■ What is needed
Reproduce, exactly and in full, only the lines below from the one containing "CuGeBi; F-43m; -;" through the one containing "K2HgBr3Cl; Cm; -;".

■ Material supplied
Simulation summary

DFT (r2SCAN) gives a neutral Fe vacancy (VFe) in tetragonal Pt<sub>8</sub>Fe [I4/mmm] a change of the net moment by a vacancy of -6.48 μB. r2SCAN+U predicts that MnSi2O5 [C2/c] has a net moment of 0.00 μB per atom. r2SCAN+rVV10 gives rhombohedral V<sub>4</sub>Al<sub>3</sub>YO<sub>16</sub> [R-3] (no spin) a density of 3.64 g/cm³ and a cohesive energy of 6.20 eV/atom. hybrid DFT (HSE06) gives triclinic Na<sub>3</sub>KSiO<sub>4</sub> [P-1] a calculated band gap of 5.13 eV.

Simulation summary

SnCs2Br2Cl2I2 (space group Fmmm) by r2SCAN+D3(BJ)-ATM+SOC -> alloy formation enthalpy from the I4/mmm parent compounds Cs2SnBr4I2 and Cs2SnCl4I2 3.390 meV/atom
SnCs2BrCl3I2 (space group Fmm2) by HSE06 hybrid DFT (remark: doubtful: it includes the strain energy of another functional's geometry) -> alloy formation enthalpy from the I4/mmm parent compounds Cs2SnBr4I2 and Cs2SnCl4I2 0.746 meV/atom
formula  case  method  remark  dissociation energy at 0 K [eV]
gas-phase dissociation AlMe2(SMe)⁺ → AlMe(SMe) + CH3⁺  -  ωB97M-V//ωB97X-D3(BJ)  not checked against measurements  4.77
the gas-phase dissociation RuHF2⁻ → RuHF + F⁻  -  ωB97M-V//ωB97X-D3(BJ)  not checked against measurements; a ground state's spin is unsure  3.49
gas-phase dissociation CuCp(PF3)⁺ → CuCp + PF3⁺  -  ωB97M-V//ωB97X-D3(BJ)  not checked against measurements  5.31
loss of H⁺ from gas-phase HCOF⁺ leaving neutral FCO  -  ωB97M-V//ωB97X-D3(BJ)  not checked against measurements  5.56
gas-phase dissociation GeHMe2⁻ → GeHMe + CH3⁻  -  ωB97M-V//ωB97X-D3(BJ)  not checked against measurements  3.29
gas-phase fragmentation of the ZrCl₃Br⁻ anion to Cl⁻ and neutral ZrCl₂Br  -  ωB97M-V//ωB97X-D3(BJ)  not checked against measurements  3.02
the gas-phase dissociation GeH2(NH2)2⁺ → GeH(NH2)2 + H⁺  -  ωB97M-V//ωB97X-D3(BJ)  not checked against measurements  8.17
gas-phase dissociation tBu-amd⁻ → CH3C(N)NC(CH3)3 + tBu⁻  parent molecule: the neutral radical of the N,N'-di-tert-butylacetamidinato ligand  ωB97M-V//ωB97X-D3(BJ)  not checked against measurements  4.94
breakup of the free negative ion SiOI₂⁻ into SiI₂⁻ and O fragments  -  ωB97M-V//ωB97X-D3(BJ)  not checked against measurements  5.87
loss of Cl⁺ from gas-phase MoClBr⁺ leaving neutral MoBr  -  ωB97M-V//ωB97X-D3(BJ)  not checked against measurements  8.27
loss of O₂CH from gas-phase HfCl₃(O₂CH)⁺ to form HfCl₃⁺  -  ωB97M-V//ωB97X-D3(BJ)  not checked against measurements  2.86
the gas-phase dissociation InClI⁺ → InI + Cl⁺  -  ωB97M-V//ωB97X-D3(BJ)  not checked against measurements  7.33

Computed values

Crystal; Symmetry; Case; Method; Remark; Result
Sr2BaIn; P4mm; -; r²SCAN; without LO-TO splitting; highest phonon wavenumber at q = 0 (without LO–TO splitting) 101 cm-1
PbClI; P3m1; -; AFQMC; -; cohesive energy 3.000 eV atom⁻¹
Mg2STe; P3m1; -; HSE06; without LO-TO splitting; highest phonon wavenumber at q = 0 (without LO–TO splitting) 368 cm-1
Y3Lu3Al2O2; Fmmm; -; r²SCAN+rVV10; -; electronic density of states near the Fermi level (within about 0.4 eV) 0.563 states/eV per atom
AlNbO4; Pnc2; -; LDA; doubtful; hole effective mass (harmonic mean over directions) 1.959 m_0
TlCdPCl6; P312; -; r²SCAN; without LO-TO splitting; highest phonon wavenumber at q = 0 (without LO–TO splitting) 288 cm-1
ZnAlSbTe; R3m; -; LDA; -; heat of formation -0.3 eV atom⁻¹
Sr2CaInN; P4/mmm; -; r²SCAN; -; heat of formation -0.6 eV atom⁻¹
Rb2TlI3; Immm; +0.75% biaxial strain in the (001) plane; LDA; without LO-TO splitting; highest phonon wavenumber at q = 0 (without LO–TO splitting) 96 cm-1
BaPb2S3; Immm; -; HSE06; -; theoretical band gap 2.2 eV
Sr3Ca3GeS8; R-3m; -; PBEsol; -; "elastic stiffness coefficient c13 34.30 GPa; elastic stiffness coefficient c33 93.07 GPa; elastic stiffness coefficient c44 38.36 GPa; Poisson's ratio (Hill) 0.244; polycrystalline longitudinal elastic wave velocity vl 5.510 km s⁻¹; shear sound speed (polycrystalline) 3.208 km s⁻¹"
GeTe2; P2_1/c; on the lattice of SiTe2; rVV10; without LO-TO splitting; highest phonon wavenumber at q = 0 (without LO–TO splitting) 220 cm-1
CuGeBi; F-43m; -; PBEsol; without LO-TO splitting; highest phonon wavenumber at q = 0 (without LO–TO splitting) 129 cm-1
Al4NP2Sb; P-4m2; +0.8% biaxial strain in the (110) plane; r²SCAN+SOC; -; "strain energy 1.179 meV per atom; average in-plane stress (tensile positive) 1.218 GPa"
Zr5Ni3; P4/mmm; -; r²SCAN; -; theoretical band gap 0.0 eV
MgZn3Se3Te; Amm2; -; PBEsol; -; incompressibility 56 GPa
CsAuZnSe2; Cmme; +1.12% shear strain between [001] and [100]; MACE-MPA-0 (machine-learned potential); -; "strain energy 0.129 meV per atom; shearing stress 0.117 GPa"
In4SeS3; Cm; -1% biaxial strain in the (100) plane; rVV10; -; min. optical phonon freq. at Γ (imag. as negative) 42.75 cm-1
Ba3GeSn2O9; P-3m1; -; HSE06; -; theoretical band gap 2.1 eV
RbAlIn2Cl6; R3; -; HSE06; -; atomic volume 31 Å³/atom
trirutile-type MgBi2O6; -; +1% uniaxial strain along [001]; PET-OMat-S+D3(BJ) (machine-learned potential); -; "strain energy 0.791 meV per atom; stress along the uniaxial loading direction (positive for tension) 1.932 GPa"
CdSnPAs; R3m; -; r²SCAN+D3(BJ)-ATM; -; atomic volume 27 Å³/atom
NaBaP; P4/nmm; -; PET-OMat-S (machine-learned potential); -; heat of formation -0.8 eV atom⁻¹
K2HgBr3Cl; Cm; -; DD-r²SCANH; -; theoretical band gap 4.5 eV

With PBEsol, we obtain for tetragonal ZnCdGeSe4 (I-4, tetragonal) (+2.4% uniaxial deformation along [100]) a strain energy per atom of 1.354 meV/atom and a uniaxial normal stress (compression negative) of 0.756 GPa.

monoclinic Li6SiWO8 (Pm, #6) was studied in PET-OMAD-S (machine-learned potential) (remark: without LO-TO splitting), where its top zone-centre optical mode equals 913 cm^-1.

Within EAM (force field), tetragonal Fe6CoPd5 (P4/mmm, #123) (remark: without LO-TO splitting) is found to have a top zone-centre optical mode of 251 cm^-1.

InGa4AlAs6 (P3m1) was studied in GFN1-xTB (tight binding) (remark: without LO-TO splitting), where its top zone-centre optical mode equals 327 cm^-1.

rhombohedral In6AlP3Sb4 (R3m, #160) (P = 1.5 GPa) was studied in PET-OMat-S (machine-learned potential) (remark: without LO-TO splitting), where its top zone-centre optical mode equals 317 cm^-1.

In the lab, unstrained Si (4-layer polytype, P63/mmc) shows a highest zone-centre phonon of 516 cm⁻¹ (powder, Raman at room temperature). Within SCC-DFTB (tight binding), hexagonal diamond silicon (P63/mmc, #194) (biaxially strained by +3.6% in the (0001) plane) (remark: without LO-TO splitting) is found to have a top zone-centre optical mode of 495 cm^-1.

tetragonal Li2InCl5 (I4/m, #87) was studied in SevenNet-l3i5 (machine-learned potential) (remark: without LO-TO splitting), where its top zone-centre optical mode equals 489 cm^-1.

As measured, CuInO2 (3-layer polytype, R-3m) has a highest zone-centre phonon of 678 cm⁻¹ (powder, Raman). Within SevenNet-l3i5 (machine-learned potential), rhombohedral copper indium oxide (R3m, #160) (remark: without LO-TO splitting) is found to have a top zone-centre optical mode of 422 cm^-1.

rock-salt zirconium monosulfide was studied in PBEsol (remark: without LO-TO splitting), where its top zone-centre optical mode equals 262 cm^-1.

Ca2ZrTiO6 (P4/mmm) was studied in rigid-ion Morse (force field) (remark: without LO-TO splitting), where its top zone-centre optical mode equals 1045 cm^-1.

trigonal Li3LaBi2 (P-3m1, #164) was studied in PET-OMat-S (machine-learned potential) (remark: without LO-TO splitting), where its top zone-centre optical mode equals 338 cm^-1.

Within LDA, In2PSb (P3m1) (+1.5% uniaxial strain along [0001]) (remark: without LO-TO splitting) is found to have a top zone-centre optical mode of 296 cm^-1.

rhombohedral ScCdInO4 (R3m, #160) (P = 5 GPa) was studied in PBEsol (remark: without LO-TO splitting), where its top zone-centre optical mode equals 607 cm^-1.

■ Solution
CuGeBi; F-43m; -; PBEsol; without LO-TO splitting; highest phonon wavenumber at q = 0 (without LO–TO splitting) 129 cm-1
Al4NP2Sb; P-4m2; +0.8% biaxial strain in the (110) plane; r²SCAN+SOC; -; "strain energy 1.179 meV per atom; average in-plane stress (tensile positive) 1.218 GPa"
Zr5Ni3; P4/mmm; -; r²SCAN; -; theoretical band gap 0.0 eV
MgZn3Se3Te; Amm2; -; PBEsol; -; incompressibility 56 GPa
CsAuZnSe2; Cmme; +1.12% shear strain between [001] and [100]; MACE-MPA-0 (machine-learned potential); -; "strain energy 0.129 meV per atom; shearing stress 0.117 GPa"
In4SeS3; Cm; -1% biaxial strain in the (100) plane; rVV10; -; min. optical phonon freq. at Γ (imag. as negative) 42.75 cm-1
Ba3GeSn2O9; P-3m1; -; HSE06; -; theoretical band gap 2.1 eV
RbAlIn2Cl6; R3; -; HSE06; -; atomic volume 31 Å³/atom
trirutile-type MgBi2O6; -; +1% uniaxial strain along [001]; PET-OMat-S+D3(BJ) (machine-learned potential); -; "strain energy 0.791 meV per atom; stress along the uniaxial loading direction (positive for tension) 1.932 GPa"
CdSnPAs; R3m; -; r²SCAN+D3(BJ)-ATM; -; atomic volume 27 Å³/atom
NaBaP; P4/nmm; -; PET-OMat-S (machine-learned potential); -; heat of formation -0.8 eV atom⁻¹
K2HgBr3Cl; Cm; -; DD-r²SCANH; -; theoretical band gap 4.5 eV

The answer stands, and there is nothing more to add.